Ultimately, an oil deal emerged last week. Amberin Zaman from Al Monitor wrote that the deal was signed with the U.S. company Delta Crescent Energy. According to Zaman, the deal covers the marketing of the oil and the development and modernization of existing fields.

Zaman also reported that the company had obtained its license from the Office of Foreign Assets Control (OFAC), a financial intelligence and enforcement agency of the U.S. Treasury Department, in order to operate in Syria. Also, the U.S. government agreed to provide two modular refineries to the autonomous administration.

The same sources confirmed that Lindsay Graham, the Republican senator from South Carolina who was influential in changing Trump’s decision to withdraw, had spoken with Mazloum Kobani, the commander in chief of the SDF, on July 29, and that Kobani had informed Graham about the deal. Graham asked Secretary of State Mike Pompeo during the committee hearing whether the administration was supportive of it. “We are,” Pompeo responded, adding, “The deal took a little longer…than we had hoped, and now we’re in implementation.”
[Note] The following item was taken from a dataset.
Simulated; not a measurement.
{"formula": "Sc3Co2Sn3", "space_group": "Cmcm", "property": "relaxed structure and formation energy", "method": {"name": "r²SCAN", "program": "dft", "known_error": "On magnetic metals in our tests, it missed measured formation enthalpies by 0.08 eV per atom and volumes by 2% on average. Its competing phases and elements may have used any of our builds. Put on one zero, their energies agreed within 0.13 meV per atom in nine of ten, but about one magnetic run in fifty ended in another state."}, "notes": ["The values with spin–orbit coupling rest on a further run, with no atom moved and the spins started along c. All the others leave it out.", "The hull is built from a list of measured and predicted phases of these elements, in the same method. Most of those were relaxed by a learned potential and then loosely by DFT, which in a few left the potential's cell as it was.", "In our tests the cohesive energies of 22 transition metals missed by 0.4 eV per atom on average, and a compound carries its elements' errors in proportion.", "The states at the Fermi level are averaged over about 0.1 eV.", "A label such as Sc1 counts that element's sites, in the structure's order.", "The formation energy is relative to hcp Sc (ferromagnetic in r²SCAN, unlike the real metal; the moments lower that metal by about 40 meV per Sc atom), ferromagnetic fcc Co (lower in r²SCAN than its usual form) and grey Sn.", "Our list of phases has no other structure of this formula, so none was compared.", "r²SCAN puts the magnetic metals Cr, Fe and Co too low in energy beside many of their compounds, so one that has been made can seem unstable, most of all where that element is among its competing phases. In our tests, the formation energies of CoSb, Co₂P, Zr₂Co, HfCo₂, FeGe, FeSi and Cr₃Si lay about 0.1 to 0.2 eV per atom above measured ones, but those of Pt's alloys with Cr or Fe (CrPt₃, FePt, FePt₃ and Fe₃Pt) lay about as far below. r²SCAN puts grey tin, the reference for Sn, about 0.1 eV per atom too far below white tin, the metal (against the real difference in Mehl et al., arXiv:2010.07168). So a metal's formation energy can be about 0.1 eV too high for each Sn atom, as our fit to measured intermetallics also finds, with a wide scatter. That changes its energy above the hull only where elemental Sn is a competing phase.", "r²SCAN can give a metal moments that are too large, or that the real one lacks, and can choose the wrong order."], "values": {"formation_energy_eV_per_atom": -0.466, "energy_above_hull_meV_per_atom": 64, "cohesive_energy_eV_per_atom": 4.38, "band_gap_eV": 0.0, "states_at_fermi_level_per_eV_per_atom": 0.43, "unenhanced_sommerfeld_coefficient_mJ_per_K2_per_mol_of_atoms": 1.01, "density_g_per_cm3": 6.49, "volume_Å3_per_atom": 19.47, "magnetic_order": "antiferromagnetic", "kind_of_order_is_decided_in_this_method": true, "net_moment_μB_per_formula_unit": 0.0, "formation_energy_with_spin_orbit_eV_per_atom": -0.467, "band_gap_with_spin_orbit_eV": 0.0, "states_at_fermi_level_with_spin_orbit_per_eV_per_atom": 0.43, "dimensions_of_bonding": 3, "is_polar": false, "nearest_neighbours_Å": {"Co–Sn": 2.52, "Sc–Co": 2.71}, "neighbours": {"Sc1": "4 Co at 2.88 Å, 5 Sn (2 at 2.99, 1 at 3.03 and 2 at 3.05 Å) and 2 Sc at 3.43 Å", "Sc2": "3 Co (1 at 2.71 and 2 at 3.28 Å), 7 Sn at 2.98 to 3.25 Å and 2 Sc at 3.41 and 3.43 Å", "Co": "4 Sn (2 at 2.52, 1 at 2.54 and 1 at 2.72 Å) and 5 Sc (1 at 2.71, 2 at 2.88 and 2 at 3.28 Å)", "Sn1": "2 Co at 2.54 Å (93° apart) and 7 Sc (4 at 2.98, 1 at 3.03 and 2 at 3.05 Å)", "Sn2": "3 Co (2 at 2.52 and 1 at 2.72 Å), 6 Sc at 2.99 to 3.25 Å and 1 Sn at 3.00 Å"}, "shortest_distances_of_other_pairs_Å": {"Co–Co": 3.7}, "lowest_mixture_of_other_formulas": [{"formula": "ScSn", "space_group": "I4_1/amd", "share_of_atoms": 0.5, "formation_energy_eV_per_atom": -0.695, "structure_is_by_analogy": true}, {"formula": "ScCo2Sn", "space_group": "Fm-3m", "share_of_atoms": 0.5, "formation_energy_eV_per_atom": -0.364, "structure_is_from": "the Materials Project"}], "energy_above_that_mixture_meV_per_atom": 64}, "structure": {"cell": {"a": 4.343, "b": 10.328, "c": 13.887}, "sites": [["Sc", "4c", 0, 0.1584, 0.25], ["Sc", "8f", 0, 0.4341, 0.1124], ["Co", "8f", 0, 0.3035, 0.6167], ["Sn", "4c", 0, 0.8653, 0.25], ["Sn", "8f", 0, 0.1373, 0.0356]], "relaxed_in": "r²SCAN", "before_relaxation": {"source": "a guess, made by putting other elements into a known structure and scaling its cell", "space_group": "Cmcm", "cell": {"a": 4.292, "b": 10.45, "c": 13.937}, "sites": [["Sc", "4c", 0, 0.141, 0.25], ["Sc", "8f", 0, 0.417, 0.1105], ["Co", "8f", 0, 0.2901, 0.5945], ["Sn", "4c", 0, 0.85, 0.25], ["Sn", "8f", 0, 0.1203, 0.0404]]}}, "notes_on_the_results": {"notes": ["DFT reaches this structure both by itself and after a learned potential has taken the relaxation's first steps. No distortion of lower symmetry was looked for, except any that an order of spins or orbitals brings, so the crystal may be unstable against one.", "The relaxed crystal is itself among the listed phases, one built by analogy."]}, "run_times": {"relaxation_and_ground_state": ["The learned potential PET-OMat, first guess at the structure, which DFT may not use (16 atoms): 15 s on 4 vCPUs (Intel Xeon).", "r²SCAN single point, 6 runs (16 atoms): from 40 s (160 k-points, light settings) to 72 s (40 k-points, spin-polarised) on 4 vCPUs (Intel Xeon), summing to 4.8 min.", "r²SCAN single point, 44 runs (spin-polarised): from 21 s (16 atoms, 160 k-points, light settings) to 2.5 min (32 atoms, 144 k-points) on 16 vCPUs (Intel Xeon), summing to 46 min.", "r²SCAN relaxation, 11 runs: from 26 s (16 atoms, 54 k-points, spin-polarised, 5 steps) to 3.4 min (32 atoms, 144 k-points, spin-polarised, 5 steps) on 16 vCPUs (Intel Xeon), summing to 16 min.", "r²SCAN single point, 2 runs (spin-polarised, light settings): 4.3 min (16 atoms, 160 k-points) and 4.5 min (32 atoms, 80 k-points) on 16 vCPUs (Intel Xeon).", "r²SCAN single point with band energies (32 atoms, 144 k-points, bands at 102 k-points, spin-polarised): 2.8 min on 16 vCPUs (Intel Xeon).", "r²SCAN single point with density of states (32 atoms, 63 k-points, 504-point k-mesh for the density of states, spin-polarised): 1.8 min on 16 vCPUs (Intel Xeon).", "r²SCAN+SOC single point with density of states (32 atoms, 63 k-points, 504-point k-mesh for the density of states): 12 min on 16 vCPUs (Intel Xeon).", "Together these used 24 vCPU-hours."]}}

The deal also assures that the autonomous administration is exempt from the Caesar Act, a piece of legislation that sanctions the Syrian government.

Damascus has defined the agreement as “stealing” and strongly condemned it. The deal changes the dimensions of the relationship between the Kurds and the U.S. The deal may also affect the autonomous administration’s thoughts and plans about Syria’s future.
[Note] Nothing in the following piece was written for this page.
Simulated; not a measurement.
{"formula": "C8H10CuNS", "space_group": "R3", "property": "electric field gradients and quadrupole couplings", "method": {"name": "r²SCAN+rVV10", "program": "dft", "known_error": "In our tests on 74 crystals, 83 quadrupole couplings of various elements lay typically 10% from the measured ones, and within 25% four times in five, though small ones can be far off."}, "notes": ["The gradients are for atoms at rest. Vzz is the tensor's principal value of largest size. A coupling is the size of eQVzz/h, for the isotope's tabulated quadrupole moment Q (Stone, IAEA, INDC(NDS)-0833, 2021). A site's number counts its element's sites in the structure's order.", "Our tests had no ²H, and no ¹⁴N in a molecule. Where water or a CH₃, NH₃ or NH₄ group turns, a measured coupling is an average, and can be far smaller.", "The remaining notes are on the crystal's structure and ground state.", "r²SCAN+rVV10 puts Cu's and Ag's filled d levels too high, so such a compound's gap is typically 0.6 to 1.1 eV too narrow, and can close."], "structure": {"cell": {"a": 18.023, "c": 6.561}, "sites": [["N", "9b", 0.0087, 0.158, -0.0009], ["H", "9b", -0.005, 0.0695, 0.7726], ["H", "9b", 0.017, 0.7533, 0.6503], ["H", "9b", 0.0366, 0.1751, 0.6788], ["H", "9b", 0.0421, 0.266, 0.1823], ["H", "9b", 0.0589, 0.5498, 0.0468], ["H", "9b", 0.0441, 0.4356, 0.5826], ["H", "9b", 0.0469, 0.8973, 0.8285], ["H", "9b", 0.0669, 0.5295, 0.719], ["H", "9b", 0.0667, 0.6928, 0.922], ["H", "9b", 0.1276, 0.3947, 0.3821], ["Cu", "9b", 0.0284, 0.0934, 0.2496], ["C", "9b", 0.0106, 0.5277, 0.165], ["C", "9b", 0.0166, 0.5842, 0.3171], ["C", "9b", 0.0372, 0.1369, 0.808], ["C", "9b", 0.0627, 0.2506, 0.0398], ["C", "9b", 0.1103, 0.7322, 0.8029], ["C", "9b", 0.1665, 0.3897, 0.5016], ["C", "9b", 0.1982, 0.4506, 0.657], ["C", "9b", 0.1951, 0.7499, 0.8094], ["S", "9b", 0.1487, 0.1046, 0.3504]], "relaxed_in": "r²SCAN+rVV10", "starting_structure": "a measured one from the Crystallography Open Database"}, "values": {"sites": {"N": {"Vzz_1e21_V_per_m2": -9.18, "asymmetry": 0.03, "isotope": "14N", "quadrupole_coupling_size_MHz": 4.54, "highest_NQR_line_MHz": 3.44}, "H1": {"Vzz_1e21_V_per_m2": 2.81, "asymmetry": 0.07, "isotope": "2H", "quadrupole_coupling_size_MHz": 0.194, "highest_NQR_line_MHz": 0.149}, "H2": {"Vzz_1e21_V_per_m2": 2.82, "asymmetry": 0.04, "isotope": "2H", "quadrupole_coupling_size_MHz": 0.195, "highest_NQR_line_MHz": 0.148}, "H3": {"Vzz_1e21_V_per_m2": 2.67, "asymmetry": 0.08, "isotope": "2H", "quadrupole_coupling_size_MHz": 0.185, "highest_NQR_line_MHz": 0.142}, "H4": {"Vzz_1e21_V_per_m2": 2.77, "asymmetry": 0.06, "isotope": "2H", "quadrupole_coupling_size_MHz": 0.192, "highest_NQR_line_MHz": 0.147}, "H5": {"Vzz_1e21_V_per_m2": 2.89, "asymmetry": 0.06, "isotope": "2H", "quadrupole_coupling_size_MHz": 0.2, "highest_NQR_line_MHz": 0.153}, "H6": {"Vzz_1e21_V_per_m2": 2.65, "asymmetry": 0.07, "isotope": "2H", "quadrupole_coupling_size_MHz": 0.183, "highest_NQR_line_MHz": 0.141}, "H7": {"Vzz_1e21_V_per_m2": 2.73, "asymmetry": 0.06, "isotope": "2H", "quadrupole_coupling_size_MHz": 0.189, "highest_NQR_line_MHz": 0.145}, "H8": {"Vzz_1e21_V_per_m2": 2.74, "asymmetry": 0.06, "isotope": "2H", "quadrupole_coupling_size_MHz": 0.189, "highest_NQR_line_MHz": 0.145}, "H9": {"Vzz_1e21_V_per_m2": 2.88, "asymmetry": 0.06, "isotope": "2H", "quadrupole_coupling_size_MHz": 0.199, "highest_NQR_line_MHz": 0.152}, "H10": {"Vzz_1e21_V_per_m2": 2.88, "asymmetry": 0.08, "isotope": "2H", "quadrupole_coupling_size_MHz": 0.199, "highest_NQR_line_MHz": 0.153}, "Cu": {"Vzz_1e21_V_per_m2": 9.79, "asymmetry": 0.39, "Vzz_axis": "at 86° to its shortest bond (to N)", "isotope": "63Cu", "quadrupole_coupling_size_MHz": 52.1, "highest_NQR_line_MHz": 26.7}, "C1": {"Vzz_1e21_V_per_m2": 2.78, "asymmetry": 0.09}, "C2": {"Vzz_1e21_V_per_m2": 3.07, "asymmetry": 0.09}, "C3": {"Vzz_1e21_V_per_m2": 2.96, "asymmetry": 0.06}, "C4": {"Vzz_1e21_V_per_m2": 2.83, "asymmetry": 0.11}, "C5": {"Vzz_1e21_V_per_m2": 2.58, "asymmetry": 0.22}, "C6": {"Vzz_1e21_V_per_m2": 2.67, "asymmetry": 0.21}, "C7": {"Vzz_1e21_V_per_m2": -2.28, "asymmetry": 0.12}, "C8": {"Vzz_1e21_V_per_m2": -2.42, "asymmetry": 0.64}, "S": {"Vzz_1e21_V_per_m2": 18.0, "asymmetry": 0.3, "isotope": "33S", "quadrupole_coupling_size_MHz": 30.3, "highest_NQR_line_MHz": 15.4}}}, "ground_state": {"method": "r²SCAN+rVV10", "program": "dft", "energy_above_hull_meV_per_atom": 170, "magnetic_order": "none"}, "notes_on_the_results": {"notes": ["By Löwdin's projections, Cu's d orbitals hold 9.80 electrons, and dxy + dx²−y² − (dxz + dyz)/2 − dz² is −0.03, with z along the axis of Vzz. These counts move charge from anions to cations, so they compare only between sites with like neighbours, and to about 0.03 electron. A positive imbalance makes Vzz more positive, but uneven p orbitals, which aren't counted, often outweigh it.", "The remaining notes are on the crystal's structure and ground state.", "Its volume ends 6% smaller than in the measured structure from which it began. The calculation leaves out thermal and zero-point expansion."]}, "run_times": {"this_property": ["r²SCAN+rVV10 single point with electric field gradients (63 atoms, 56 k-points): 43 s on 16 vCPUs (Intel Xeon).", "r²SCAN+rVV10 single point (63 atoms, 56 k-points): 77 s on 16 vCPUs (Intel Xeon).", "Together these used 32 vCPU-minutes."]}}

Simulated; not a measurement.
{"formula": "MgPd2PtO6", "space_group": "Cmmm", "property": "relaxed structure and formation energy", "method": {"name": "r²SCAN", "program": "dft", "known_error": "On oxides and halides in our tests, it missed measured formation enthalpies by 0.07 eV per atom and volumes by 1% on average. Its competing phases and elements may have used any of our builds. Put on one zero, their energies agreed within 0.13 meV per atom in nine of ten, but about one magnetic run in fifty ended in another state."}, "notes": ["A learned potential took the relaxation's first steps, and DFT finished it. No distortion of lower symmetry was looked for, except any that an order of spins or orbitals brings, so the crystal may be unstable against one.", "The values with spin–orbit coupling rest on a further run, with no atom moved. All the others leave it out. The states at the Fermi level that it has with the coupling are averaged over about 0.1 eV.", "The hull is built from a list of measured and predicted phases of these elements, in the same method. Most of those were relaxed by a learned potential and then loosely by DFT, which in a few left the potential's cell as it was.", "In our tests the cohesive energies of 22 transition metals missed by 0.4 eV per atom on average, and a compound carries its elements' errors in proportion.", "A label such as O1 counts that element's sites, in the structure's order.", "The formation energy is relative to hcp Mg, fcc Pd (ferromagnetic in r²SCAN, unlike the real metal; the moments lower that metal by about 10 meV per Pd atom), fcc Pt and O₂ molecules.", "Our list of phases has no other structure of this formula, so none was compared."], "caution": "Some of these results are doubtful; see the notes after them.", "structure": {"cell": {"a": 7.094, "b": 9.887, "c": 3.153}, "sites": [["Mg", "2a", 0, 0, 0], ["Pd", "4f", 0.25, 0.25, 0.5], ["Pt", "2b", 0.5, 0, 0], ["O", "4j", 0, 0.149, 0.5], ["O", "8p", 0.2101, 0.3737, 0]], "relaxed_in": "r²SCAN", "before_relaxation": {"source": "a calculated one from the Open Quantum Materials Database", "space_group": "Cmmm", "cell": {"a": 7.097, "b": 9.926, "c": 3.179}, "sites": [["Mg", "2a", 0, 0, 0], ["Pd", "4f", 0.25, 0.25, 0.5], ["Pt", "2b", 0.5, 0, 0], ["O", "4j", 0, 0.1461, 0.5], ["O", "8p", 0.2126, 0.3748, 0]]}}, "values": {"formation_energy_eV_per_atom": -1.06, "energy_above_hull_meV_per_atom": 39, "cohesive_energy_eV_per_atom": 4.32, "band_gap_eV": 0.05, "gap_is_direct": false, "least_direct_gap_eV": 0.07, "density_g_per_cm3": 7.93, "volume_Å3_per_atom": 11.06, "magnetic_order": "none", "formation_energy_with_spin_orbit_eV_per_atom": -1.063, "band_gap_with_spin_orbit_eV": 0.0, "states_at_fermi_level_with_spin_orbit_per_eV_per_atom": 0.06, "dimensions_of_bonding": 3, "is_polar": false, "nearest_neighbours_Å": {"Pt–O": 1.94, "Pd–O": 2.02, "Mg–O": 2.16}, "neighbours": {"Mg": "8 O (4 at 2.16 and 4 at 2.41 Å) [distorted MgO₈ cube]", "Pd": "6 O (4 at 2.02 and 2 at 2.04 Å) [PdO₆ octahedron, angles 77 to 103°]", "Pt": "4 O at 1.94 Å [PtO₄ square, angles 80 to 100°]", "O1": "2 Pd at 2.04 Å and 2 Mg at 2.16 Å", "O2": "1 Pt at 1.94 Å, 2 Pd at 2.02 Å and 1 Mg at 2.41 Å"}, "shortest_distances_of_other_pairs_Å": {"Mg–Mg": 3.15, "Pd–Pd": 3.15, "Pt–Pt": 3.15, "Mg–Pd": 3.43, "Pd–Pt": 3.43, "Mg–Pt": 3.55}, "lowest_mixture_of_other_formulas": [{"formula": "MgPd3O6", "space_group": "Cmmm", "share_of_atoms": 0.5, "formation_energy_eV_per_atom": -1.053, "structure_is_by_analogy": true}, {"formula": "MgPdPt2O6", "space_group": "Cmmm", "share_of_atoms": 0.5, "formation_energy_eV_per_atom": -1.146, "structure_is_from": "OQMD"}], "energy_above_that_mixture_meV_per_atom": 39}, "notes_on_the_results": {"notes": ["With a gap as narrow as this crystal's, r²SCAN can put the wrong valley lowest, as it does in Ge.", "Through its 8 O, Mg shares edges with 2 Mg, 8 Pd and 2 Pt. Through its 6 O, Pd shares edges with 4 Mg and 2 Pd, and corners with 2 Pd (Pd–O–Pd 121°) and 4 Pt. Through its 4 O, Pt shares edges with 2 Mg, and corners with 8 Pd.", "No lower state came from starting with parallel or opposed spins.", "The band gap is indirect, from the zone-boundary point k = (0, 0, 0.5) to a point near k = (0, 0.42, 0.5). At their nearest, the two edges' k-points lie 0.26 Å⁻¹ apart. The least direct gap lies at a point near k = (0, 0.42, 0.5). Here k is in the reciprocal axes of the conventional cell.", "With spin–orbit coupling any gap is at most 0.01 eV.", "In r²SCAN, a gap as narrow as this crystal's is often half the real one, or less."]}, "run_times": {"relaxation_and_ground_state": ["The learned potential PET-MAD, first guess at the structure, which DFT may not use (10 atoms): 14 s on 4 vCPUs (AMD EPYC).", "r²SCAN single point, 11 runs: from 7 s (10 atoms, 168 k-points, light settings) to 22 s (20 atoms, 84 k-points, spin-polarised, light settings) on 4 vCPUs (AMD EPYC), summing to 2.3 min.", "r²SCAN single point, 2 runs (20 atoms, 96 k-points, spin-polarised, light settings): 9 to 11 s each on 16 vCPUs (AMD EPYC).", "r²SCAN relaxation (10 atoms, 168 k-points, 6 steps): 12 s on 4 vCPUs (AMD EPYC).", "r²SCAN single point with band energies (10 atoms, 432 k-points, bands at 336 k-points): 11 s on 16 vCPUs (AMD EPYC).", "r²SCAN single point with band energies, 2 runs (10 atoms, 432 k-points): 11 s (bands at 15 k-points) and 11 s (bands at 10 k-points) on 4 vCPUs (AMD EPYC).", "r²SCAN+SOC single point with band energies (10 atoms, 256 k-points, bands at 11 k-points): 10 s on 16 vCPUs (AMD EPYC).", "r²SCAN+SOC single point with density of states (10 atoms, 189 k-points, 1,512-point k-mesh for the density of states): 72 s on 16 vCPUs (AMD EPYC).", "Together these used 43 vCPU-minutes."]}}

The entry of the Americans into the oil business, before anything else, will leave the Syrian government totally deprived of its own oil. Since the Syrian government lost control of the region, it had been buying oil through mediators such as Husam Katırcı. This flow will stop. This is the first goal, in any case. The second one is to provide steady financing for the project in the east of Euphrates.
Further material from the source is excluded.